Our amicus brief argues that the ordinance is a taking because it singles out a few park owners to shoulder the entire public burden of providing for affordable housing. That’s inconsistent with Armstrong v. United States, in which the Supreme Court famously remarked that the constitutional “guarantee that private property shall not be taken for a public use without just compensation was designed to bar Government from forcing some people alone to bear public burdens, which in all fairness and justice, should be borne by the public as a whole.” The basic idea is that the government must compensate individuals when it takes their property to ensure that those individuals will not bear the entire cost of the public use for which their property is being taken.

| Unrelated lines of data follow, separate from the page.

The initial uptake of MoO2Cl2 after the inhibitor pyridine (100 Pa; a full layer wherever it stays) on bare (100) face of TiN vs. amorphous HfO2 with 6.7 OH per nm² (precursor at 10 Pa) was studied in transition-state theory on optB88-vdW//r²SCAN+rVV10 (no better than guessing on published processes) (remark: r2SCAN+rVV10 missed its lab check on sticking probabilities; first steps on ideal surfaces, not a film's selectivity; one patch of a glass that a learned potential made; the limits are for a further step that takes 1 s or no time; this approach missed its lab check on selectivity; uptake on TiN(100) is rough), where its lower limit of log10 of the uptake rate on TiN(100) over that on HfO2 (250 °C) equals -4.6, its lower limit of log10 of the uptake rate on TiN(100) over that on HfO2 (400 °C) equals -7.6, its lower limit of log10 of the uptake rate on TiN(100) over that on HfO2 (550 °C) equals -9.4, its upper limit of log10 of the uptake rate on TiN(100) over that on HfO2 (250 °C) equals -2.5, its upper limit of log10 of the uptake rate on TiN(100) over that on HfO2 (400 °C) equals -3.0 and its upper limit of log10 of the uptake rate on TiN(100) over that on HfO2 (550 °C) equals -3.1.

DFT results

PBEsol predicts that C [Fd$\bar{3}$m, cubic] (relaxed (111)[11$\bar{2}$] shear, constant hydrostatic P = 8 GPa, stress and strain measured from the pressurized state) has a true shear stress (at 21% shear strain) of 80.9 GPa, a true shear stress (at 24.5% shear strain) of 87.1 GPa, a true shear stress (at 28% shear strain) of 91.6 GPa, a true shear stress (at 31.5% shear strain) of 94.7 GPa and a true shear stress (at 35% shear strain) of 91.5 GPa.
RPBE gives MoSi$_2$ [I4/mmm, tetragonal] (structure type C11b, shear plane (110), shear direction [1$\bar{1}$1], hydrostatic tension held at 2 GPa, other stresses relaxed, hydrostatic state taken as zero stress and strain) a true shear stress (at 21% shear strain) of 25.6 GPa, a true shear stress (at 24.5% shear strain) of 26.4 GPa, a true shear stress (at 28% shear strain) of 26.0 GPa and a true shear stress (at 31.5% shear strain) of 23.9 GPa.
Computed values

BaCaSn2O6 (Pm); MACE-MPA-0 (machine-learned potential); volume 14.2 Å³ per atom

Computed values

Q: What does r2SCAN+rVV10 with HSE06 band edges give for Im-3m Mo(110) on F-43m CdTe(110) (remark: this method failed a lab check: a barrier's change between two metals on one substrate)?
A: The Schottky barrier to the conduction band is -0.0771 eV and the Schottky barrier to the valence band is 1.37 eV.
In experiments on Mo on CdTe, the Schottky barrier for holes is 0.51 eV (film, back contact of CdTe solar cell, highest value found, J-V-T).

Task: estimate the r2SCAN+rVV10 with HSE06 band edges result for Cu(001) on HfO2(101) (tetragonal zirconia structure).
Answer: Schottky barrier to the conduction band 2.19 eV

Q: What does r2SCAN+rVV10 with HSE06 band edges give for HfO₂(110) (polar orthorhombic hafnia type) with a RuAl(110) overlayer?
A: The Schottky barrier to the conduction band is 2.92 eV.

Q: What does r2SCAN+rVV10 with HSE06 band edges give for Bi(0001) on SrSnO3(001) (orthorhombic perovskite structure)?
A: The Schottky barrier to the conduction band is 0.361 eV.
Simulation summary

[HSE06 hybrid DFT] Sc4AlInN6 (Cmmm, No. 65): calculated minimum direct energy gap = 1.581 eV
[DFT (PBE)] Rb2SnF6 (P-3m1, No. 164): calculated minimum direct energy gap = 5.359 eV
[PBE0@PBE] t-HfO2: calculated minimum direct energy gap = 7.276 eV; vs measured: HfO2 (phase not stated): smallest direct gap 5.9 eV
[PBE0@PBE] (11-20) RbO3Br surface (R3m, No. 160), film thickness 9.2 Å: calculated minimum direct energy gap = 6.581 eV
compound  symmetry  functional  remark  formation energy [eV atom⁻¹]
ZnNi5  R32  DFT-LDA  doubtful: it includes the strain energy of another functional's geometry  -0.06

We also argued that the city’s ordinance runs afoul of Washington due process precedent because it unreasonably bars conversion of the property by outlawing economically viable alternative uses.
One interesting sidenote: There is a pending motion to certify this case to the Supreme Court of Washington to resolve issues relating to the scope of Washington takings law. Should the Ninth Circuit grant the motion, Laurel Park would become the second takings case the Washington Supreme Court has been asked to decide in the course of a week. The other case is Lemire, which the Court agreed to take up.